This is the most shocking part of the entire chapter!

God has just brought his case against the people, and shown them that they deserve all that they are about to receive from the hands of the Babylonians. Justice would demand that the prince cancel the covenant, divorce His wife, strip her of all that He had given her, and cast her out into the streets with nothing, left to be destroyed by her sin and her idols, and abandon her forever – just as her original parents did. But He doesn’t!

In the face of horrific, degrading, abhorrent sin, God remains true to His gracious promise to bring restoration to the world. He will ‘remember the covenant I made with you in the days of your youth’ – ie. the promises made to Abraham: ‘…in your blood, live!’ – and establish it as ‘an everlasting covenant’ (60). This is lavish grace. We may often think of grace as God being a bit soft, thinking nice things about us, and saying, ‘You’re all right, I guess!’ However true, biblical grace is when we, deserving the worst, are given the best; when God acts with pure unmerited favour towards those who have spat in His face and shown nothing by disdain for Him; it is God loving his enemies and praying for those who persecute him (Matthew 5:43-44). Grace leaves us with no delusion that that we deserve in any way any of the good that God does towards us in saving us from our sin. Grace is not God overlooking or ignoring sin, but accepting sinners on the basis of the atonement that He Himself, at His own cost, makes for sin (63). This is why God is so explicit and crude in his depiction of sin; so that the beauty and magnificence of Grace may be seen for what it truly is.
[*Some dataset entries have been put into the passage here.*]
## NpOSe (space group P4/nmm, no. 129), +2.4% uniaxial strain along [100]
PBEsol+SOC results
remark: doubtful
calculated Eg: 0.00 eV

## Sm4SbSe3 (space group I4/mmm, no. 139), -2% biaxial strain in the (001) plane
PBEsol results
density of electronic states g(E) within roughly 0.2 eV on either side of the Fermi level: 4.715 states/eV per atom
spin polarization around the Fermi energy: 98.56 %
maximum atom-resolved spin moment: 5.582 Bohr magnetons
elastic strain energy: 10.37 meV/atom
average in-plane stress (tensile positive): -3.272 GPa

## Zr3TiO8 (space group P-43m), at 7.5 GPa
r²SCAN+rVV10 results
calculated Eg (direct): 3.966 eV

## VPt3 (space group Pmmn)
SevenNet-0 (machine-learned potential) results
formation energy: -0.51 eV per atom
measured: VPt3 (I4/mmm): formation enthalpy = -110 kJ/mol (direct synthesis calorimetry at 1473 K)

## CuHgF5 (space group C2/m, no. 12)
PBEsol results
density of electronic states g(E) within roughly 0.2 eV on either side of the Fermi level: 0.254 states/eV per atom
spin polarization around the Fermi energy: 27.73 %
maximum atom-resolved spin moment: 0.605 Bohr magnetons

## Na2TlAsO4 (space group I-42m, no. 121)
PBEsol results
average ε∞: 3.714
long-wavelength index of refraction (isotropic average): 1.927
birefringence Δn (ne − no): 0.009

## LiLuNiGe (space group F-43m)
HSEsol results
calculated Eg (direct): 1.267 eV
harmonic mean of the directional hole effective masses: 0.226 m₀

## 2H-GaAs, +3% biaxial strain in the (11-20) plane
HSE06 results
calculated Eg: 0.70 eV
measured: unstrained GaAs (F-43m): band gap = 1.43 eV (bulk)

## AlS (space group I4/mmm)
r2SCAN results
calculated Eg: 0.85 eV

## Ta6PdPt (space group Pm-3, no. 200), -1.6% uniaxial strain along [111]
SevenNet-0 (machine-learned potential) results
elastic strain energy: 0.970 meV/atom
uniaxial tensile stress (negative in compression): -1.094 GPa

## W3Pt (space group Pm-3n, no. 223), on the lattice of V3Pt
HSE06 results
longitudinal wave speed cL in a polycrystal: 5.919 km/s
polycrystalline transverse sound velocity: 2.717 km/s
θD^el: 382.7 K

## CuAgZnBr4 (space group P1, no. 1), P1 order with 50% unlike pairs
GW (G0W0@r²SCAN) results
calculated Eg: 2.77 eV

## scheelite SrWO4, -2.4% biaxial strain in the (110) plane
AM05 results
calculated Eg: 4.36 eV

## W2Ru5Ni (space group Amm2)
HSE06 results
bulk elastic modulus: 340 GPa

## MoPd (space group Pmma, no. 51), +1.5% biaxial strain in the (100) plane
OFR2 results
calculated Eg: 0.00 eV

## HfRhSn (space group Pnma, no. 62)
r2SCAN results
bulk elastic modulus: 132 GPa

This section also contains a hint of the fulfilment of God’s promise to bring blessing to the nations. The restoration of Samaria and Sodom have never happened in a physical way, however in the book of Acts we see the Gospel go out to Samaritans and then to Gentiles. God’s people will receive ‘…your sisters, both your elder and your younger, and I give them to you as daughters, but not on account of the covenant with you (61) – in other words, God will do something new – a New Covenant – that will bring the pagans and the estranged Samaritans in to become one family with the Jews. This covenant was established through the atoning death and resurrection of Jesus. Ezekiel 16 gives a message not just for 6th century BC Jews, but of all people everywhere:

  1. Know the purpose for which you are created: An intimate relationship with God
  2. Recognise the greatness of your sin; the destruction and degradation it brings, and the judgement it deserves; and
  3. See the lavish grace towards you, displayed in the death and resurrection of Jesus for your sin, and put your trust in Him.